Arens, A.A., Elder, R.J., Beasley, M.S. and Hogan, C.E., 2016. Auditing and assurance services. Pearson.

Beasley, M.S., 2015. Auditing cases: An interactive learning approach. Prentice Hall.

Cannon, N. and Bedard, J.C., 2016. Auditing challenging fair value measurements: Evidence from the field. The Accounting Review.

Duncan, B. and Whittington, M., 2014, September. Compliance with standards, assurance and audit: Does this equal security?. In Proceedings of the 7th International Conference on Security of Information and Networks (p. 77). ACM.

Hayes, R., Wallage, P. and Gortemaker, H., 2014. Principles of auditing: an introduction to international standards on auditing. Pearson Higher Ed.

Jans, M., Alles, M.G. and Vasarhelyi, M.A., 2014. A field study on the use of process mining of event logs as an analytical procedure in auditing. The Accounting Review, 89(5), pp.1751-1773.

Knechel, W.R. and Salterio, S.E., 2016. Auditing: Assurance and risk.
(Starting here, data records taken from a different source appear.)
Task: estimate the ML-DFT-r2SCAN result for TiSnRa2O6 [Pm, no. 6] (for T = 300 K).
Answer: isotopically pure κ_ph 5.0 W/m-K

Q: What does ML-r²SCAN+rVV10 give for Ba4MgCd2Pt8S15 [C2/c] (remark: without LO-TO splitting)?
A: The maximum zone-center phonon frequency (no LO-TO splitting) is 415 cm-1.

Task: estimate the ML-r²SCAN with HSE06's shift result for HfO2-La2O3-SiO2 glass (molar ratio 84.8:8.7:6.5) (remark: a learned potential made the glass; this method failed a lab check).
Answer: predicted Tauc gap 5.57 eV

Task: estimate the ML-DFT-r2SCAN result for Au2Ca5Ge [I4/mcm, no. 140].
Answer: bulk modulus B 40.5 GPa

Q: What does ML-BEEF-vdW, on RPBE's structures give for a Sc6CP2(1 3 1) slab [C2/m, no. 12]?
A: The energy of adsorption E_ad of hydrogen at the BEEF-vdW level is -1.11 eV.

Q: What does ML-DFT-r2SCAN give for Ni3Fe on a-HfSiO4 (remark: a learned potential made the glass; this method failed a lab check)?
A: The effective workfunction Φ_eff is 4.50 eV.

Q: What does ML-DFT-r2SCAN give for Ca solute in Cu at 850 K?
A: The GB segregation free energy is -1.33 eV.

Task: estimate the ML-r²SCAN with HSE06's shift result for Al2O3–WO3–Bi2O3 glass (53.7 mol% Al2O3, 37.4 mol% WO3, 8.9 mol% Bi2O3) (remark: a learned potential made the glass; this method failed a lab check).
Answer: predicted Tauc gap 4.21 eV

Q: What does ML-r²SCAN+rVV10 give for LaH2Cl [R-3m]?
A: The hole eff. mass is 0.67 m_0.

Task: estimate the ML-r²SCAN+rVV10 with HSE06 band edges result for ML BiOBr/Ti2CCl2 (remark: this method failed a lab check).
Answer: n-type SBH -0.09 eV

Task: estimate the ML-DFT-r2SCAN result for Hf3Ru on a-HfO2, interfacial oxygen 4.5 nm⁻² (remark: a learned potential made the glass; this method failed a lab check).
Answer: effective workfunction Φ_eff 3.55 eV

Q: What does ML-r²SCAN with hybrid band edges give for the interface between a-Ga0.6Ta0.4O1.9 and 4H-SiC (remark: a learned potential made the glass; this method failed a lab check)?
A: The conduction-edge offset (Ga0.6Ta0.4O1.9 relative to 4H-SiC) is 0.30 eV.

Task: estimate the ML-DFT-r2SCAN result for a neutral vanadium vacancy in RhW3V4 [Pmmm, no. 47] (in the vanadium-rich limit).
Answer: defect formation energy 3.28 eV

Task: estimate the ML-r²SCAN+rVV10 result for B(10-11) (R-3m)/Sb2Te3(0001) (R-3m) (remark: this method failed a lab check).
Answer: work of separation per unit area 1.37 J m⁻²

Q: What does ML-DFT-r2SCAN give for Sn4TiBa [P4/mcc, no. 124]?
A: The shear modulus G is 25.3 GPa.

Task: estimate the ML-r²SCAN+rVV10 with HSE06 band edges result for ML PtTe2/AuAl2(111) (remark: this method failed a lab check).
Answer: n-type SBH 0.79 eV

Task: estimate the ML-DFT-r2SCAN result for Au4Ta3 [R-3, no. 148].
Answer: predicted bandgap energy 0.00 eV

Task: estimate the ML-r²SCAN+rVV10 result for a MoCaS4(0 0 1) slab [I4_1/a, no. 88].
Answer: E_vac − E_VBM 6.48 eV

Task: estimate the ML-r²SCAN+rVV10 result for 2L-As2O3 (remark: this method failed a lab check).
Answer: separation energy per unit area 0.285 J m⁻²

Q: What does ML-DFT (LDA) give for Ti3AlN5 [P3m1, no. 156]?
A: The shear modulus G is 117 GPa.

Task: estimate the ML-r²SCAN+rVV10 with HSE06 band edges result for P63/mmc Tl(0001) on Fd-3m Mg2GeO4(110), fit 2 (remark: this method failed a lab check).
Answer: n-type SBH 1.83 eV

Task: estimate the ML-r²SCAN+rVV10 result for BaBeTi2O6 [R3m].
Answer: heat of formation -3.28 eV atom⁻¹

Task: estimate the ML-DFT-r2SCAN result for Hf2TeO6 [C2/c, no. 15].
Answer: isotopically pure average lattice thermal conductivity at room temperature (r2SCAN, BTE) 4.8 W/m-K

Q: What does ML-DFT-r2SCAN give for a neutral Mn vacancy in Mn3Zn2Si [P-3m1] (Mn-rich)?
A: The defect formation energy is 0.72 eV.

Q: What does ML-DFT-r2SCAN give for La3O4At [P4/mmm, no. 123]?
A: The bulk modulus B is 59 GPa.

Q: What does ML-r²SCAN+rVV10 give for monolayer MoTe2 on Pt(110)?
A: The unrelaxed work of separation W_sep is 1.77 J m⁻².

Task: estimate the ML-DFT-r2SCAN result for a (1 0 2)-oriented surface of Rb2S (rubidium sulfide) [Cmcm, no. 63] (from the bulk band edges).
Answer: E_vac − E_VBM 2.94 eV

Task: estimate the ML-r²SCAN with HSE06 band edges result for the ZnS(110)/Pd3Sn interface (remark: this method failed a lab check).
Answer: n-type SBH 1.65 eV

Task: estimate the ML model of the study of adsorption in HSE06+D4 (starting from r²SCAN+rVV10's structures) result for an InAuTe2(1 1 0) slab [P4_2/mbc, no. 135].
Answer: S* adsorption energy ΔE_ads (hybrid DFT, HSE06+D4) 0.46 eV

Task: estimate the ML-r²SCAN+rVV10 result for Lu0.83Ge0.17O1.32N0.18 glass (remark: a learned potential made the glass).
Answer: volumetric mass density 8.65 g/cm^3

Q: What does ML-DFT-r2SCAN give for In2PdMg6 [P-62m, no. 189]?
A: The predicted bandgap energy is 0.00 eV.

Q: What does an ML model of a dielectric-dependent hybrid + SOC give for the CaTi0.75Sn0.25O3/Sr0.5Ba0.5ZrO3 heterojunction, strained to SrZrO3 (001) (remark: this method failed a lab check)?
A: The valence band step from Ba0.5Sr0.5ZrO3 to CaSn0.25Ti0.75O3 is 0.46 eV.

Taylor & Francis.

Nalewaik, A. and Mills, A., 2016. Project Performance Review: Capturing the Value of Audit, Oversight, and Compliance for Project Success. CRC Press.

Titera, W.R., 2013. Updating audit standard—Enabling audit data analysis. Journal of Information Systems, 27(1), pp.325-331.

William Jr, M., Glover, S. and Prawitt, D., 2016. Auditing and assurance services: A systematic approach. McGraw-Hill Education.